Metacritic Film

Chunhyang

Starring Seung-woo Cho, Hyo-jeong Lee, and Jung-hun Lee

MPAA RATING: Not rated

Lot 47 Films
Romance
119 minutes | Color
South Korea
Released In Theaters December 29, 2000

Set in 18th century Korea, this story of young lovers from different social castes is based on a Korean folk tale.

WRITTEN BY
Kim Myoung Kon

DIRECTED BY
Im Kwon-Taek

Overall Metascore

This is a weighted, normalized average of all individual scores given by critics, on a scale of 0 (worst) to 100 (best).

79 / 100

Critic Reviews

100 Christian Science Monitor
This astoundingly beautiful Korean production is poignant, original, and engrossing.
100 Chicago Tribune
A spectacular, engrossing, big-hearted film based on one of Korea's great national epics and made by that country's top filmmaker.
100 Chicago Reader Patrick Z. McGavin
A rapturously beautiful, lyrically dazzling work.
90 Dallas Observer
Unless you're deeply familiar with Korean culture, you've truly never seen anything like it.
90 Los Angeles Times
Im Kwon Taek's exquisite Chunhyang brings to the screen one of Korea's most cherished folk tales, a timeless romance in which the lovers are challenged by differences in class.
90 Washington Post
A three-ring circus of visual pleasure, showing us the beauty of Korean garment, custom and national character.
90 Film.com Jared Rapfogel
A multi-layered, experimental film, a film about storytelling, but the beauty of it is that it transcends the story at its center while still celebrating the virtues of a tale well-told.
90 LA Weekly
The film is unabashedly sexy, and its heady romanticism feels as right and as unaffected as Im's bold use of color and his equally bold decision to tell the story through traditional pansori narration.
88 Boston Globe
It's sweeping yet intimate, stately yet impassioned, stylized yet immediate.
88 Miami Herald
As magical as "The Wizard of Oz," the film leaves its spare setting and blooms into action in a colorful springtime world to tell the story of an epic romance lush with silken costumes, giggling courtesans, comic servants and rulers cruel and compassionate.
88 Philadelphia Inquirer
Chunhyang is a movie — and a heroine — for all times.
83 Entertainment Weekly
It's a good bet the average American moviegoer, however familiar with the rhythms of cinematic global culture, has never experienced such a handsomely self contained world.
80 TV Guide
From the ravishing landscape photography to the exquisite costume design, the entire film is a stunning visual experience; rarely since Hollywood's golden age has the genre been so well served.
80 Washington Post
Demonstrates that sometimes the simplest stories are the most profound, and certainly possess the most moral authority.
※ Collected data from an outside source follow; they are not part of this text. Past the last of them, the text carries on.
Estimates, from a fitted model

# ML-estimated melting temperature T_m [K]; ML-estimated bulk modulus [GPa]; ML-estimated Young's modulus [GPa]; ML-estimated thermal conductivity [W/(m K)]
FO2: 142 5.1 13 2.49
Nb0.985S1.6Se0.4: 1495 52 74 6.7
EuI7Zn2: 703 13.6 17 0.68
F6MoZn: 916 24.7 52 2.78
MnSi2: 1498 152 290 10.3
Hg2Pt3Te2: 1035 87 69 11.3
tetragonal Au8In9Pr26 (P4/mbm): 1231 52 55 3.32
Dy2Zn: 1243 53 68 8.8
BrOSb: 663 25.0 37 1.48
Sb2Sn: 711 43.7 58 14.5
IN: 346 10.0 16 2.59
Cs7LaCd2Br14: 898 13.7 16 0.326
Rb5Si3: 843 14.8 17 0.78
S10V4: 1072 40.8 62 3.46
AgCrS6Sb2: 957 37.5 47 0.86
Bi2Cs2In2Te7: 885 15.7 24 0.359
Ag2CuF4: 802 58 39 0.96
LaPS: 1866 77 100 2.20
Co2O: 1550 163 120 18.6
Co3In2Se2: 1150 85 110 2.16
orthorhombic AgCl3K2 (Pnma): 729 22.2 25 0.75
Co8P9Tm26: 1513 81 110 1.62
AuIn3: 538 60 44 35.5
SbB2: 1525 95 170 79
cubic Ni3Pb7 (Im-3m): 738 65 62 19.3
LuMn: 1477 67 90 13.9
monoclinic F2S3 (P2_1/c): 297 9.6 14 1.58
CdMn4Y: 1392 86 120 5.9
ordered As0.8P0.2Al: 1991 77 110 26.0
CuGaP2Se6: 863 33.5 37 2.08
Cu2MnO3: 1356 94 100 4.85
Br2S5Sb4: 720 22.8 32 0.95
Estimates, from a fitted model

Table. ML-estimated bandgap [electron volts].
CaNaCs₂Cl₆ is 7.11
K₂PdC₁.₉₂N₀.₀₈ is 2.52
Ga₂S₀.₂Se₁.₈O₇ is 4.70
SnSr₂Se₂Te₂ is 1.11
Ta₂SrAs₂O₁₁ is 3.81
KNd₀.₉₅Pr₀.₀₅S₂ is 3.56
KInZr₂Se₆ is 1.54
Amm2 SnH₅CI₁.₀₁Br₁.₉₉N₂ is 2.01
BiTa₂PrO₈ is 3.40
FeCaSr₂O₆ is 1.06
TlAgSbSe3 is 1.15
P21/c Ca2Cd2Nd4O10 is 3.96
Mg₀.₉Ge₀.₁S is 4.08
lutetium(III) selenide (Pnma) is 2.23
S₄Tb₄Te₄Ti is 0.15
ScTi₃.₈Zr₀.₂Se₈ is 0.09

At the ML-r2SCAN level, a dilute Ti impurity in aluminium (P6_3/mmc) shows a dissolution energy from the elemental solute of -1.07 eV.

At the ML-r2SCAN+U and HSE06 level, Mn4Ta2O9 (P-3c1) shows an electronic dielectric constant of 4.25.

According to ML-HSE06, C8H10ClN3O2 (P-1) has an estimated energy band gap of 3.71 eV.

According to ML-HSE06, MgO6RuY2 (P2_1/c) has an electronic dielectric constant of 4.57.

| Crystal | Method | Remark | n-type barrier height [eV] |
|---|---|---|---|
| Ta contact on SiGe(110) | ML-r²SCAN with HSE06 band edges | this method failed a lab check | 0.62 |
| Ba contact on AlGaN2(000-1) | ML-r²SCAN with HSE06 band edges | this method failed a lab check | 2.68 |
| Tb contact on 6H-SiC(0001) | ML-r²SCAN with HSE06 band edges | this method failed a lab check; 4f levels left out | 0.91 |
| Ag3Sn contact on BeTe(110) | ML-r²SCAN with HSE06 band edges | this method failed a lab check | 1.87 |
| TaRu contact on diamond(100) | ML-r²SCAN with HSE06 band edges | this method failed a lab check | 4.16 |
| Pt3Ga contact on BAs(110) | ML-r²SCAN with HSE06 band edges | this method failed a lab check | 1.43 |
| CuAl contact on AlGaN2(0001) | ML-r²SCAN with HSE06 band edges | this method failed a lab check | 1.27 |
| Ni2B contact on AlP(001) | ML-r²SCAN with HSE06 band edges | this method failed a lab check | 0.78 |
| Lu5Si3 contact on BAs(001) | ML-r²SCAN with HSE06 band edges | this method failed a lab check | 0.98 |
| TiCr2 contact on c-BN(110) | ML-r²SCAN with HSE06 band edges | this method failed a lab check | 3.14 |
| YC2 contact on c-BN(110) | ML-r²SCAN with HSE06 band edges | this method failed a lab check | 2.17 |
| PdSn4 contact on ZnTe(110) | ML-r²SCAN with HSE06 band edges | this method failed a lab check | 1.20 |
| Ca contact on ZnO(0001) | ML-r²SCAN with HSE06 band edges | this method failed a lab check | -0.03 |
| Zr2Rh contact on α-Ga2O3(0001) | ML-r²SCAN with HSE06 band edges | this method failed a lab check | 0.02 |
| PtSn on CdSe(0001) | ML-r²SCAN with HSE06 band edges | this method failed a lab check | 0.01 |
| RhGa contact on AlN(000-1) | ML-r²SCAN with HSE06 band edges | this method failed a lab check | 2.98 |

It's a film that emphasizes loyalty and sacrifice, values that have become jokes in most other films these days.
80 New York Magazine
The Korean director im Kwon-Taek has made more than 90 films since his first in 1962, and perhaps this explains why his latest, Chunhyang, seems so effortless and masterly. Based on a highly popular eighteenth-century Korean folktale, it's a movie that, stylistically, mixes the traditional with the avant-garde; the narrative may be ritualistic, but there's a let's-try-it-on-for-size friskiness to the filmmaking.
80 Wall Street Journal
All the backing-and-forthing between olden and modern days intensifies the emotional impact of a compelling story, and underlines the enduring power of narrative itself.
75 San Francisco Chronicle
Chunhyang is an extravagantly beautiful movie that many viewers are going to love and others are not going to be able to sit still for. That's their problem.
70 Village Voice
Im's movie approaches a seething, primitivist beauty that evokes Makhmalbaf and parallels the contrapuntal textual investigations of Resnais.
70 Mr. Showbiz
Proudly wears its heart on its sleeve, but it never becomes so swoony that you'll reach for your hanky.
70 The New York Times
The extravagance of the sets and costumes increases the theatricality; Chunhyang is an almost childlike delight for the eyes.
63 New York Post V. A. Musetto
Beautifully filmed, and the star-crossed lovers, both played by first-time actors, are a match made in art-film heaven. But I must admit, the pansori singer got on my nerves about halfway through.
50 New York Daily News
A feast for the eyes. But not, alas, for the ears.
50 Austin Chronicle
Some people might find Chunhyang a chore to sit through, including me. Despite all of its accumulated period gorgeousness, or perhaps because of it, the film moves at a snail's pace, telegraphing plot twists miles before we actually arrive at them.
50 Seattle Post-Intelligencer
The second-class status of women in Korean society is a reminder of Confucianism's dark side. For all its pretty cinematic images and well-meaning bows to a vanishing literary tradition, this movie is a celebration of that dark side.